R.I.P. Michele Cliff
June 19, 2016 § Leave a comment
The New York Times is reporting that the Jamaica-American novelist Michele Cliff has died at the age of 69.
Earlier this year, after I enjoyed Marlon James’ A Brief History of Seven Killings, I completely forgot about an earlier Jamaica-set book I had read: Cliff’s Abeng, published in 1984. I had first read it in college, in a course on Caribbean authors, a course that also introduced me to Jean Rhys, whose novels I am reading now.
Abeng is the first of two novels by Cliff about Clare Savage, a light-skinned girl of mixed race born to a dark-skinned mother and white father. (The second, No Telephone to Heaven, was published in 1987.) In Abeng Clare is twelve, on the cusp of discovering powers both sex- and class-related in an environment that seeks to pull her in opposing directions, her name itself an indicator of the clash between her dark African heritage and the forces of white British imperialism:
“Emotionally, the book is an autobiography,” Ms. Cliff told the reference work Contemporary Authors in 1986. “I was a girl similar to Clare and have spent most of my life and most of my work exploring my identity as a light-skinned Jamaican, the privilege and the damage that comes from that identity.”

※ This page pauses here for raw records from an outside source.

Computed values

1. AgRhO2(10-10) slab (space group P6_3/mmc), 5.3 Å slab: PW91 IP 4.75 eV
2. aluminium nitride (AlN), (10-10) face, 5.4 Å slab: PET-OMat-S (machine-learned potential) surface energy γ 1.98 J m-2
3. InGaS2 (space group R3m): PBE+D3(BJ) (remark: without LO-TO splitting) highest Γ-point phonon frequency 322 cm⁻¹
4. Cu6AlSn (space group Pmm2), neutral V_Cu defect (site 1 of 4), supercell size: 32 atoms, reference: pure elements: DFT (PBEsol) defect formation enthalpy ΔH_f 0.76 eV
5. PbCdTe2 (space group R-3m): PET-OMAD-S (machine-learned potential) cell volume per atom 29.9 Å3/atom
6. TaPtAl2(010) slab (space group Pmc2_1), 11.3 Å slab: DFT (PBEsol) WF 4.09 eV
7. orthorhombic magnesium silicon nitride: DFT (PBE) (remark: doubtful: it includes the strain energy of another functional's geometry) ΔE_f -1.12 eV atom⁻¹
8. Y9ScIn2N12 (space group C2/m): DFT (PBE) cell volume per atom 14.2 Å3/atom
9. TaSnS4 (space group P2/m): PBE+D3(BJ) bulk modulus B_0 38 GPa
10. YGa2(11-20) slab (space group P6/mmm), 8.5 Å slab: SevenNet-0 (machine-learned potential) surface energy γ 1.07 J m-2
11. Y4P3N (space group Pm-3m): PET-OMat-S (machine-learned potential) cell volume per atom 21.0 Å3/atom
12. In2AlGaN4 (space group Pm): r2SCAN+rVV10 theoretical bandgap energy 0.93 eV
13. Fe (space group Fm-3m), (111) surface, 15.7 Å film: DFT (PBE) (remark: doubtful: it includes the strain energy of another functional's geometry) surface energy γ 2.77 J m-2; vs measured: Fe (phase not stated): mean surface energy 2.08 J/m² (at melting point)
14. NbW2MoSi8 (space group Cmmm), Ga_Si defect (next to 3 Nb, 5 Si and 2 W), 3.12% Ga doping: DFT (r2SCAN) (remark: doubtful: the average over energy may be far from the value at the Fermi level itself, and can even change the other way) mean density of states in a window of roughly ±0.4 eV centred on E_F 0.236 states/eV per atom
15. wurtzite zinc(II) sulfide(11-20) slab, 7.7 Å slab: Stillinger-Weber (force field) surface energy γ 1.19 J m-2
16. Ga3As2Bi (space group P1), Ge_Ga defect (site 5 of 6), substitution level 1/12: PET-MAD-S 1.6 (machine-learned potential) ΔE_sub 0.91 eV
17. SnSi4C5 (space group P3m1), Bi_Sn defect, substitution level 1/4: hybrid DFT (HSE06) theoretical energy gap between occupied and unoccupied states 0.814 eV, cell spin magnetic moment 0.998 Bohr magnetons, maximum site-projected spin moment 0.279 Bohr magnetons
18. matlockite-type samarium oxide chloride(100) slab, 3.9 Å slab: DFT (PBEsol) surface energy γ 0.42 J m-2
19. LiMgPt4 (space group P-6), neutral Mg_Li defect, supercell size: 36 atoms, reference: pure elements: DFT (PBEsol) defect formation enthalpy ΔH_f -0.34 eV
20. tetragonal strontium hafnium oxide(100) slab (space group I4/mcm), 11.6 Å slab: DFT (PBE) conduction band minimum below the vacuum level 2.17 eV
21. manganese(II) molybdate (MnMoO4) (space group P2/c): r2SCAN+rVV10 (remark: not the ground state; doubtful: the moment doesn't fit the electron count, so bands are partly filled on this k-mesh) maximum site-projected spin moment 2.508 Bohr magnetons
22. MgHf2O5 (space group Cmcm), (001) surface, 10.4 Å film: HSE06@PBE IP 6.66 eV
23. CaMgS2(11-20) slab (space group R-3m), 3.8 Å slab: PET-MAD-S 1.6 (machine-learned potential) surface energy γ 0.75 J m-2
24. corundum-type vanadium trioxide(0001) slab (space group R-3c), 7.2 Å slab: DFT (PBE) ⟨d_NN⟩ 1.879 Å, extent of the slab's atomic coordinates along the surface normal 5.967 Å, smallest interatomic separation 1.787 Å
25. Ca4AsSbO (space group I4mm): DFT (PBE) effective mass of electrons 0.24 m0
26. Fe3Co2Ni (space group P4/mmm): MACE-MPA-0 (machine-learned potential) bulk modulus B_0 191 GPa
27. NbWSe4 (space group C2/m), ultrathin sheet, 1-layer: PBE+D3(BJ) cleavage energy 0.61 J m-2
28. LiBeAs (space group P4/nmm), (001) surface, 18.2 Å film: PBEsol+D3(BJ) IP 3.13 eV
29. D019 YAl3 (space group P63/mmc), (0001) surface, 4.6 Å film: DFT (PBE) mean density of states in a window of roughly ±0.2 eV centred on E_F 0.374 states/eV per atom
30. K2PtC2 (space group P-3m1), N_C defect, substitution level 1/12: DFT (r2SCAN) cell length a 5.141 Å, lattice constant c 5.186 Å, d_avg (doped site to nearest atom) 1.209 Å, relative change in volume per atom 0.171 %
31. Pt2Mo-type VNi2(001) slab (space group Immm), 7.4 Å slab: DFT-LDA mean density of states in a window of roughly ±0.2 eV centred on E_F 1.389 states/eV per atom
32. Ti4HfRuC2N4 (space group C2): DFT (r2SCAN) theoretical bandgap energy 0.00 eV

The action is set in motion when Clare steals a gun to hunt a wild boar but instead, startled by a gawking cane-cutter while sunbathing nude with her dark-skinned friend Zoe, she fires a warning shot that accidentally shoots her grandmother’s prized bull. She precedes the shot by yelling at the man: “Get away, you hear. This is my grandmother’s land.” Cliff’s narrator explains the significance of Clare’s switching of code: “She had dropped her patois—was speaking buckra—and relying on the privilege she did not have.”